AIM OF THE EXERCISE — Find the string "asymmetry" in the records. Copy each line that has it.

RECORDS SUPPLIED: Begin

Calculated properties

r2SCAN predicts that 9R-barium ruthenate (+1.5% uniaxial strain parallel to [1-100]) has a D(E) averaged from about 0.4 eV below to about 0.4 eV above EF of 0.594 states/eV per atom, a ΔE vs. the undeformed cell of 1.256 meV atom⁻¹ and an axial stress under uniaxial loading (tensile positive) of 2.117 GPa.
rev-vdW-DF2 predicts that CP2OSe2 [P212121] has a median energy of optical excitations of 2.615 eV, an isotropic shear modulus μ (Hill approximation) of 5.03 GPa, a polycrystalline Young's modulus (Hill) of 12.64 GPa and a Poisson's ratio νH in the Hill approximation of 0.256.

Simulation summary

[DFT (r2SCAN)] IrCu3Al4 in Cmmm: near-Fermi-level density of states (DOS, window half-width ≈ 0.2 eV) = 0.215 states/eV per atom
[MS0] La2Mo2Al2C in C2/m, on the lattice of La2Fe2Al2C: near-Fermi-level density of states (DOS, window half-width ≈ 0.2 eV) = 0.821 states/eV per atom
[rev-vdW-DF2] Li2MgCuF6 in P4/mmm: near-Fermi-level density of states (DOS, window half-width ≈ 0.2 eV) = 0.162 states/eV per atom, spin polarisation near the Fermi level = -60.81 %, highest spin magnetic moment among all atomic sites = 0.638 Bohr magnetons
[hybrid DFT (HSE06)] Y3FeMg5 in P-62m, same cell size and shape as Y3FeIn5: near-Fermi-level density of states (DOS, window half-width ≈ 0.2 eV) = 0.682 states/eV per atom, spin polarisation near the Fermi level = -17.58 %, highest spin magnetic moment among all atomic sites = 3.222 Bohr magnetons
[DFT-PBEsol] Co2TaSi2 in I4/mmm, +2.4% biaxial strain parallel to (100): near-Fermi-level density of states (DOS, window half-width ≈ 0.2 eV) = 0.491 states/eV per atom, strain energy per atom = 15.96 meV atom⁻¹, avg. in-plane stress (+ = tension) = 8.313 GPa
[DFT (LDA)] Ru2RhAl in P4/mmm: near-Fermi-level density of states (DOS, window half-width ≈ 0.2 eV) = 1.224 states/eV per atom, average Fermi velocity = 3.025 10⁵ m/s, Voigt–Reuss–Hill shear modulus = 86.06 GPa, Hill-averaged Young's modulus = 233.4 GPa, elastic constant C11 = 471.3 GPa, elastic constant C12 = 103.9 GPa
[DFT (LDA)] YNiIn in P-62m: near-Fermi-level density of states (DOS, window half-width ≈ 0.2 eV) = 0.807 states/eV per atom
[optB86b-vdW] Au2In2SnSb in R3m: near-Fermi-level density of states (DOS, window half-width ≈ 0.2 eV) = 0.365 states/eV per atom
[HSE12s] ThCr2Si2-type BaPd2As2 in I4/mmm, pressure: 4.5 GPa: near-Fermi-level density of states (DOS, window half-width ≈ 0.2 eV) = 0.341 states/eV per atom
[rev-vdW-DF2] WV2S2Se4 in P3m1, [11-20], [1-100] shear strain component = +4.5%: near-Fermi-level density of states (DOS, window half-width ≈ 0.2 eV) = 0.327 states/eV per atom, spin polarisation near the Fermi level = -5.96 %, highest spin magnetic moment among all atomic sites = 0.804 Bohr magnetons, strain energy per atom = 7.360 meV atom⁻¹, shear stress τ = 2.620 GPa
[DFT-PBEsol] Ni6AlS2 in I4mm: near-Fermi-level density of states (DOS, window half-width ≈ 0.2 eV) = 0.600 states/eV per atom
[WC] K2AlF6 in P-3m1, pressure: 15 GPa: near-Fermi-level density of states (DOS, window half-width ≈ 0.2 eV) = 1.204 states/eV per atom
Task: estimate the rVV10 result for ordered Pd<sub>2</sub>Si<sub>0.5</sub>Ge<sub>0.5</sub> [P-6m2].
Answer: density of states within about 0.2 eV of the Fermi level 0.486 states/eV per atom

Task: estimate the PBEsol result for ordered Hg<sub>0.25</sub>Zn<sub>0.75</sub>S [Pm].
Answer: shortest distance from Zn to its first shell of neighbours 2.291 Å and longest distance from Zn to its first shell of neighbours 2.358 Å

Q: What does MACE-MPA-0+D3(BJ) (machine-learned potential) give for ordered In<sub>0.5</sub>Al<sub>0.5</sub>N [Cm] (-1.5% axial strain in the [100] direction)?
A: The volume is 12.7 Å³ per atom.

Task: estimate the HSE06@PBE result for Bi1 Cs2 F6 Tl1 [Fm-3m].
Answer: theoretical band gap 4.11 eV

Q: What does rev-vdW-DF2 give for C3 Ge1 Si4 [R3m]?
A: The density of states within about 0.2 eV of the Fermi level is 0.242 states/eV per atom.

Q: What does MS2 give for CuZr [Cmcm] (-1.5% biaxial strain in the (100) plane)?
A: The density of states within about 0.2 eV of the Fermi level is 1.004 states/eV per atom and the mean Fermi velocity is 2.433 10⁵ m/s.

Q: What does PBE give for HfSiO4 [I41md] (on the lattice of GeSiO4)?
A: The theoretical smallest direct gap is 3.782 eV.

Task: estimate the PBE0 result for cubic PbTiO<sub>3</sub> [Pm-3m].
Answer: theoretical band gap 3.43 eV

Q: What does r2SCAN give for ordered Hf<sub>0.5</sub>Zr<sub>0.5</sub>O<sub>2</sub> [P-4m2] (-3% biaxial strain parallel to (100))?
A: The volume is 10.8 Å³ per atom.

In experiments on Na2MoO4 (Fd-3m), the volume is 13.50 Å³/atom (298 K, diffraction).
Q: What does PET-OMat-S (machine-learned potential) give for spinel Na<sub>2</sub>MoO<sub>4</sub>?
A: The volume is 13.9 Å³ per atom.

Q: What does HSEsol give for a two-dimensional crystal of O2 W1?
A: The theoretical band gap is 2.05 eV.

Experimentally, O1 Zr3 (P6322) has a = 5.617, c = 5.185 Å (powder, doped, neutron diffraction).
Task: estimate the PBEsol result for O1 Zr3 [P6<sub>3</sub>22] (-1.5% axial strain in the [11-20] direction).
Answer: lattice constant c 5.177 Å, density 6.931 g/cm³, mean distance to the nearest neighbour 2.238 Å, shortest distance from Zr to its first shell of neighbours 2.232 Å, longest distance from Zr to its first shell of neighbours 2.259 Å and mean transverse strain 0.530 %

First-principles data

one HCl molecule on a freestanding h-BN monolayer with one hydrogen-passivated nanopore (a six-atom hexagon removed, 6 rim atoms, one H per rim atom), in its physisorption well; r²SCAN+rVV10; out-of-plane distance of the mass center from the middle plane of the sheet: 2.56 angstrom; in-plane distance from the molecule's centre of mass to the defect centre: 1.25 angstrom; angle between the line from the molecule's Cl to its H and the normal that points away from the sheet: 139 degrees; net Bader charge on the molecule: -0.04 e; d_min(H_mol–N_sheet): 2.03 angstrom; Cl-H bond length in the molecule: 1.299 Å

First-principles data

Q: What does PBEsol+D3(BJ) give for a neutral vacancy on the As sublattice (next to 4 Al) in In$_2$Al$_3$As$_5$ in #8 (supercell size: 30 atoms, reference: pure elements) (remark: doubtful: it includes the strain energy of another functional's geometry)?
A: The formation energy is 4.24 eV.

Q: What does LDA give for Zr3Si2 in P4/mbm (remark: doubtful: it includes the strain energy of another functional's geometry)?
A: The formation energy is -0.95 eV/atom.
Measurements on it find a formation enthalpy of -92 kcal/mol (tetragonal).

[the Bethe-Salpeter equation (on r²SCAN's bands)] trigonal KLi₂NbO₄ [P3₁21]: BSE binding energy of the lowest singlet exciton = 2.198 eV, energy of the first bright exciton relative to the lowest singlet exciton = 458 meV, energy of the first non-dark singlet exciton relative to the lowest singlet = 145 meV, first bright exciton's total oscillator strength = 0.18 per nm³, lowest bright exciton oscillator strength for optimally polarised light = 0.3 per nm³, ΔEST = 190.2 meV
[the Bethe-Salpeter equation (on r²SCAN's bands)] trigonal Be₂F₈KLiNa₂ [P-3m1]: BSE binding energy of the lowest singlet exciton = 1.928 eV, energy of the first bright exciton relative to the lowest singlet exciton = 0.000 meV, energy of the first non-dark singlet exciton relative to the lowest singlet = 0.000 meV, first bright exciton's total oscillator strength = 2.20 per nm³, lowest bright exciton oscillator strength for optimally polarised light = 3.3 per nm³, ΔEST = 245.8 meV
[the Bethe-Salpeter equation (on r²SCAN's bands)] trigonal Cs₃Bi₂Cl₉ (cesium nonachlorodibismuthate) [P-3m1], gap: HSE06: BSE binding energy of the lowest singlet exciton = 0.551 eV, energy of the first bright exciton relative to the lowest singlet exciton = 0.000 meV, ΔEST = 569.5 meV
[the Bethe-Salpeter equation (on r²SCAN's bands)] triclinic Hf₅Lu₂O₁₃ [P1]: BSE binding energy of the lowest singlet exciton = 0.758 eV, energy of the first bright exciton relative to the lowest singlet exciton = 296 meV, first bright exciton's total oscillator strength = 0.19 per nm³, lowest bright exciton oscillator strength for optimally polarised light = 0.6 per nm³, ΔEST = 43.5 meV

- PtNi2 (Cmcm): r²SCAN+rVV10 atomic volume 12 A^3/atom
- Rb2CsKAg4S4 (C2/m): SCAN+rVV10 atomic volume 27 A^3/atom
- ordered BaPtZn0.25Cd0.75 (Imm2): PET-MAD-S 1.6 (machine-learned potential) atomic volume 28 A^3/atom
- ordered Sn0.25Ge0.125Si0.625 (R3m): r²SCAN atomic volume 24 A^3/atom
- ordered Ba0.5Ca0.5AgAs (P-3m1), -2% biaxial strain in the (11-20) plane: BEEF-vdW atomic volume 25 A^3/atom
- AgBiF4 (I41/amd), +1.6% biaxial strain in the (001) plane: r²SCAN+SOC atomic volume 15 A^3/atom
- Sr2SiGeO6 (P21): PBEsol atomic volume 14 A^3/atom
- TaPt2 (Immm), at 3 GPa: EAM (force field) (remark: doubtful: it relaxed to a cell whose proportions differ from the given one's by over 8%) atomic volume 16 A^3/atom [lab value: TaPt2 (Cmcm) at ambient pressure: volume = 15.90 Å³/atom (diffraction)]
First-principles data

We ran PET-OMat-S (machine-learned potential) on Ge$_{6}$SSe$_{2}$Te$_{3}$ [C2/m, #12] and found that its incompressibility is 51 GPa.
As measured, KTaO3 (cubic perovskite, Pm-3m) has a bulk modulus of 235 GPa (adiabatic). When KTaO$_{3}$ [Cmmm, #65] is calculated with r²SCAN, the incompressibility is 149 GPa.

Simulation summary

r²SCAN gives orthorhombic LaMg2Ru [Pnma] a ρλ along the worst axis of 31.3 ×10⁻¹⁶ Ω m².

## Ru(0001), with a quarter layer of O in hcp hollows (2×2), Br atom (bonded to 3 Ru of the surface) of reacted HBr (split into Br (on Ru) and H (on Ru)), coverage 0.99 per nm²
r2SCAN ΔSCF on r2SCAN+rVV10 geometries results
remark: not checked against measurements; other products may be lower
BE(Br 3d5/2) + Φ(adsorbate-free surface) − BE(Br 3d5/2, Br bonded to H in HBr gas): -3.05 eV
initial-state contribution to the Br 3d5/2 core-level shift relative to Br bonded to H in gas-phase HBr, with the work function of the adsorbate-free surface added: 1.11 eV
final-state effect on the Br 3d5/2 core-electron binding energy shift from Br bonded to H in gaseous HBr, with energy scales aligned by adding the adsorbate-free surface's work function: -4.16 eV

## non-crystalline Al₂O₃ carrying 7.2 OH per nm² of surface, Br atom (bonded to Hf; one of 3 alike) of intact adsorbed HfBr4, areal coverage of 0.90 per square nanometer
HSE06 ΔSCF on r2SCAN+rVV10 geometries results
remark: not checked against measurements; one small patch, and a learned potential made the glass; the surface is metastable, as it has a lower form; a bond of the surface opens
Br 3d5/2 CLS vs. Hf-bonded Br in gas-phase HfBr₄: -3.03 eV

## clean Cu(111), Br atom (in Br3Si; bonded to Si, and to Cu of the surface; one of 2 alike) of reacted SiBr4 (split into Br3Si (on Cu) and Br (on Cu)), areal coverage of 1.14 per square nanometer
r2SCAN ΔSCF on r2SCAN+rVV10 geometries results
remark: not checked against measurements; other products may be lower
BE(Br 3d5/2) + Φ(adsorbate-free surface) − BE(Br 3d5/2, Br bonded to Si in SiBr₄ gas): -2.65 eV
initial-state contribution to the Br 3d5/2 core-level shift relative to Br bonded to Si in gas-phase SiBr₄, with the work function of the adsorbate-free surface added: -0.02 eV
final-state effect on the Br 3d5/2 core-electron binding energy shift from Br bonded to Si in gaseous SiBr₄, with energy scales aligned by adding the adsorbate-free surface's work function: -2.63 eV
Crystal  System  Method  Remark  Result
amorphous form of Na<sub>2</sub>Si<sub>2</sub>O<sub>5</sub>  -  HSE06 on r²SCAN+rVV10 cells  a learned potential made the glass  calculated gap with tail states 5.36 eV
the gas-phase dissociation GaCl3(PH3)⁺ (in loosely held pieces) → GaCl2(PH3) + Cl⁺  -  ωB97M-V//ωB97X-D3(BJ)  not checked against measurements; DFT may falsely share the charge between the ion's pieces  dissociation energy at 0 K 7.54 eV
InGaZnO<sub>4</sub> quenched into the amorphous state at 270 K ps⁻¹  Zn atom (bonded to 4 O; 2.36 Å from the defect) at interstitial H (charge +1; as a hydroxyl; nearest metals Zn at 2.4 Å, In at 2.6 Å, Ga at 2.6 Å, In at 2.8 Å and In at 2.9 Å)  HSE06 on r²SCAN geometries  such values missed their lab check; a learned potential made the glass  quadrupole coupling C_Q of ⁶⁷Zn -25.1 MHz
Ti(0001) with 0.8×10¹⁴ cm⁻² Cl adsorbed on the terrace  etch step *TiCl2 + *Cl → TiCl3(g) (the Ti is an adatom, and takes Cl from the terrace), lateral cell area of 1.19 nm²  r²SCAN+rVV10  other bonds change too; r2SCAN+rVV10's magnetism here may be an artefact  Ti-Cl distance at the transition state (a bond that the reaction forms) 3.10 Å; Ti-Cl distance at the transition state (a bond that the reaction breaks, shortest of 3) 2.50 Å; Ti-Cl distance at the transition state (a bond that the reaction breaks, longest of 3) 3.89 Å; lower bound on the transition state's imaginary frequency 68 cm-1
DFT results

low-density a-InGaZnO4 (ρ = 5.53 g/cm³), Zn atom (bonded to 4 O; 3.36 Å from the defect) at an O vacancy holding one H (charge -1; as H on metal; the missing O was bonded to 1 Ga and 2 Zn; nearest metals Ga at 1.6 Å, Zn at 2.4 Å, Zn at 2.8 Å, Zn at 3.3 Å and Ga at 3.3 Å) by r²SCAN (remark: such values missed their lab check; a learned potential made the glass; metals trap two of the electrons, and in HSE06 such forms are almost never as stable as charge +1) → C_Q (e²qQ/h) of ⁶⁷Zn -27.3 MHz, quadrupolar asymmetry 0.75
amorphous multicomponent oxide with In, Ga and Zn cations in a mole ratio of 1:1:2, Zn atom (bonded to 4 O; 3.59 Å from the defect) at an O vacancy holding two H (charge +2; as one H on metal and a hydroxyl; the missing O was bonded to 2 In and 2 Zn; nearest metals In at 2.0 Å, Zn at 2.5 Å, In at 2.8 Å, Zn at 3.1 Å and Zn at 3.5 Å) by r²SCAN (remark: such values missed their lab check; a learned potential made the glass) → C_Q (e²qQ/h) of ⁶⁷Zn 20.9 MHz, quadrupolar asymmetry 0.32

Calculated properties

rhombohedral Cr3Se2Te [No. 166], (01-12) surface by r²SCAN+rVV10 -> E_surf 0.69 J/m^2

Simulation summary

2×2 Ga adatom structure of clean GaN(0001), reaction CH4(g) → CH3* + H* (dissociative adsorption; CH3 goes to the Ga rest atom and H to the Ga adatom) at an adatom and the nearest rest atom (bare Ga and bare Ga), 1.05 nm² supercell; r²SCAN+rVV10; transition-state interatomic distance of the C–Ga bond made in the reaction 2.11 Å; transition-state interatomic distance of the H–Ga bond made in the reaction 2.05 Å; R(C-H) in the transition-state geometry, bond broken 1.52 Å; minimum possible magnitude of the imaginary frequency at the saddle point 1239 cm^-1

Simulation summary

crystal	symmetry	case	theory	remark	result
Sc6PAs5	C2/m, #12	-	SG4	doubtful: it includes the strain energy of another functional's geometry	formation energy -1.4 eV per atom
ordered Sr0.5Ca0.5CuP	P-3m1, #164	neutral Ca_Cu, 24 atoms/cell	r2SCAN-L	-	electronic DOS in a window of about ±0.4 eV centered on the Fermi energy 0.312 states/eV per atom
SrCuGaN(100)	P4/nmm, #129	thickness t = 7.5 Å	r²SCAN	-	specific surface energy 1.0 J m-2
SrZnBiH	P3m1, #156	-	vdW-DF3-opt1	-	calculated max. energy gap near EF 0.418 eV; calculated energy gap between occupied and unoccupied states 0.418 eV
ThCo9Si2	I4_1/amd, #141	neutral V_Co (10-fold site), 24-atom cell, chemical potentials of the pure elements	HSE	doubtful: it includes the strain energy of another functional's geometry	defect formation enthalpy ΔHf 1.1 eV
TaWO4	Cm, #8	-	HISS	-	electronic DOS in a window of about ±0.2 eV centered on the Fermi energy 0.125 states/eV per atom
GdTe2	P4/nmm	-	HSE	-	net magnetization 2.3 Bohr magnetons per atom
IrPtNi3Al5(110)	P4mm, #99	thickness t = 4.1 Å	HSE	-	electron work function 4.9 eV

First-principles data

[RPBE] C interstitial at the 53° asymmetric GB (12 -10 -2 3)/(-4 -6 10 13) in hcp Ru, rank 50 among 123 sites, lowest MLIP energy first, solute density 0.77 nm⁻² (remark: not checked against measurements): segregation energy from its most stable site in bulk Ru (negative if bound) = -0.35 eV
| Crystal | Space group | Method | Result |
|---|---|---|---|
| berlinite-type BO4P | - | DD-RSH-CAM | computed electronic band gap 12.0 eV |
| GeS2Sn | Cm, #8 | r2SCAN+rVV10 | magnetic moment 0.0 μB per atom |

Computed values

Calculations on Ac3SbSe3 in Cc with an optimally tuned hybrid (PBE-based) yield an optimally tuned αSR of 24.2 % and a Wannier spread Ω of the orbital used for tuning of 4.52 Å².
Computed values

compound; symmetry; theory; optical dielectric constant (real part, 633 nm); Im(ε) at 633 nm
Al₂GaSrZn; Imm2; r2SCAN meta-GGA; 6.6; 27
GeScZn; P6₃/mmc; r2SCAN meta-GGA; 5.0; 23
ZrTi2In; P4/mmm; r2SCAN meta-GGA; 1.5; 22
Ge₂Pt₇Ti; I4/mmm; r2SCAN meta-GGA; 0.22; 32
CuAg2Zn3; Cmmm; r2SCAN meta-GGA; -13; 3.8
GeIr₂La₂; C2/c; r2SCAN meta-GGA; 4.2; 19
Ag₅Au₆Pd; C2/m; r2SCAN meta-GGA; -11; 6.1
Cu2AuAl2; C2/m; r2SCAN meta-GGA; -11; 20
CoNi; Pmmn; r2SCAN meta-GGA; -13; 32
Ag₅Ga₄Zn₂; C2/m; r2SCAN meta-GGA; -18; 28
VMoN2; P63/mmc; r2SCAN meta-GGA; 1.5; 16
Pt2Cu3Zn; P21/m; r2SCAN meta-GGA; -9.9; 16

tetragonal Li₃FeN₂ (space group I-42d) by HSE06 hybrid DFT → calculated electronic band gap 3.13 eV
cubic Ti₄MoNi₃ (space group Im-3m) by r2SCAN meta-GGA → shear modulus 63.1 GPa, E 169 GPa
CdSnAs (space group P63mc) by r2SCAN+rVV10 → total magnetic moment per atom 0.00 μ_B/atom
Fe2PdSi2 (space group I4/mmm), no spin by r2SCAN meta-GGA → shear modulus 31.8 GPa, E 90.1 GPa
tetragonal Mn₃Co₄Ge (space group P4/mmm), (111) face by r2SCAN meta-GGA → vacuum work function 4.02 eV
trigonal BiGeSbO₆ (space group P312) by AFQMC on cohesion (against r2SCAN) → AFQMC correction to E_coh 0.03 eV per atom
monoclinic Cu₂HgRuSe₄ (space group P2₁) by r2SCAN+rVV10 → total magnetic moment per atom 0.00 μ_B/atom
Li3GaP2 (space group Cmce), start: r²SCAN by GW (G0W0 from r2SCAN) → calculated electronic band gap 2.35 eV [expt.: band gap 2.18 eV (powder, UV-Vis reflectance)]
monoclinic Hf₃S₅ (space group P2₁) by r2SCAN+rVV10 → mean atomic volume 20.7 Å³/atom
rhombohedral ZnFe₄GaO₈ (space group R3m) by r2SCAN+U → calculated electronic band gap 0.42 eV
orthorhombic Ru₃O₈ (space group Cmmm) by PBEsol+DMFT at 600 K, paramagnetic → DFT+DMFT mass enhancement factor 1.23, DMFT-calculated electronic heat capacity coefficient per f.u. 16.3 mJ/(mol K²), largest single-axis instantaneous local moment from dynamical mean-field theory 1.68 μB, largest long-lived local moment along one axis in paramagnetic DMFT 0.30 μB, DMFT gap in the paramagnetic phase 0.0 eV
orthorhombic Na₂CuO₂ (space group Immm) by r2SCAN+U → E(lowest collinear) − E(spin spiral) 0.5 meV per magnetic atom, spin-spiral rotation angle per unit length 346 ° per nm, spin-spiral period 10 Å, departure from collinearity between the closest mutually rotated neighbouring moments in the spiral 78 deg
monoclinic Fr₂BiCu₃F₁₁ (space group Cm) by r2SCAN+U → ρ 5.87 g/cc, energy above the convex hull of competing phases 26 meV atom⁻¹
cubic Ti₄Ta₃Mn (space group Im-3m) by r2SCAN meta-GGA → shear modulus 44 GPa, E 120 GPa
Sn2SiO4 (space group P-1) by r2SCAN+rVV10 → total magnetic moment per atom 0.00 μ_B/atom
Cu2RhO2F (space group Cmcm) by r2SCAN meta-GGA → ρ 6.10 g/cc, energy above the convex hull of competing phases 186 meV atom⁻¹, crystal binding energy relative to isolated atoms 4.10 eV per atom
tetragonal SrMnN₂ (space group I-42d) by r2SCAN meta-GGA → shear modulus 40 GPa, E 108 GPa
monoclinic HoCoFeCl₇ (space group C2/m) by r2SCAN+U+rVV10 → ρ 3.63 g/cc, energy above the convex hull of competing phases 20 meV atom⁻¹
MnAu2Sn3 (space group P3m1) by r2SCAN meta-GGA → ρ 9.11 g/cc, energy above the convex hull of competing phases 27 meV atom⁻¹, crystal binding energy relative to isolated atoms 3.46 eV per atom, density of states at the Fermi level 0.30 per eV per atom
monoclinic Tl₅Y₃S₁₂ (space group C2) by r2SCAN meta-GGA → mean atomic volume 26.7 Å³/atom
CaZnZrS4 (space group P4122) by r2SCAN meta-GGA → total magnetic moment per atom 0.00 μ_B/atom
cubic Ho₃Hf₅Os₈ (space group Pm-3m) by r2SCAN meta-GGA → shear modulus 102.4 GPa, E 263 GPa
triclinic Bi₃O₄ (space group P1) by r2SCAN+rVV10 → total magnetic moment per atom 0.00 μ_B/atom
monoclinic AuSbSe₂ (space group C2/c) by r2SCAN+rVV10 → ρ 7.36 g/cc, crystal binding energy relative to isolated atoms 3.19 eV per atom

Calculated properties

Within r²SCAN and r²SCAN+rVV10, olivine-type ZnLi2I4 is found to have a clamped-ion dielectric permittivity ε(∞) of 3.98, an ionic permittivity of 4.75, a refractive index of 2.00, a birefringence δ of 0.055, a normal-incidence reflectivity from ε∞ of 0.110 and an electronic polarisability of 25.8 Å³ per formula unit.
Cu2Ge3O8 (#12) was studied in r²SCAN, where its net magnetic moment μ equals 0.00 μB per atom.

DFT results

Task: estimate the DFT (PBEsol) result for an ultrathin sheet of Sc<sub>6</sub>Se<sub>3</sub>TeS<sub>5</sub> (remark: doubtful: the cell and its end members may not have kept one structure).
Answer: energy of mixing from Sc2SeTe2 and Sc2SeS2 as such sheets 2.294 meV/atom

RECORDS SUPPLIED: End

EXPECTED ANSWER —
low-density a-InGaZnO4 (ρ = 5.53 g/cm³), Zn atom (bonded to 4 O; 3.36 Å from the defect) at an O vacancy holding one H (charge -1; as H on metal; the missing O was bonded to 1 Ga and 2 Zn; nearest metals Ga at 1.6 Å, Zn at 2.4 Å, Zn at 2.8 Å, Zn at 3.3 Å and Ga at 3.3 Å) by r²SCAN (remark: such values missed their lab check; a learned potential made the glass; metals trap two of the electrons, and in HSE06 such forms are almost never as stable as charge +1) → C_Q (e²qQ/h) of ⁶⁷Zn -27.3 MHz, quadrupolar asymmetry 0.75
amorphous multicomponent oxide with In, Ga and Zn cations in a mole ratio of 1:1:2, Zn atom (bonded to 4 O; 3.59 Å from the defect) at an O vacancy holding two H (charge +2; as one H on metal and a hydroxyl; the missing O was bonded to 2 In and 2 Zn; nearest metals In at 2.0 Å, Zn at 2.5 Å, In at 2.8 Å, Zn at 3.1 Å and Zn at 3.5 Å) by r²SCAN (remark: such values missed their lab check; a learned potential made the glass) → C_Q (e²qQ/h) of ⁶⁷Zn 20.9 MHz, quadrupolar asymmetry 0.32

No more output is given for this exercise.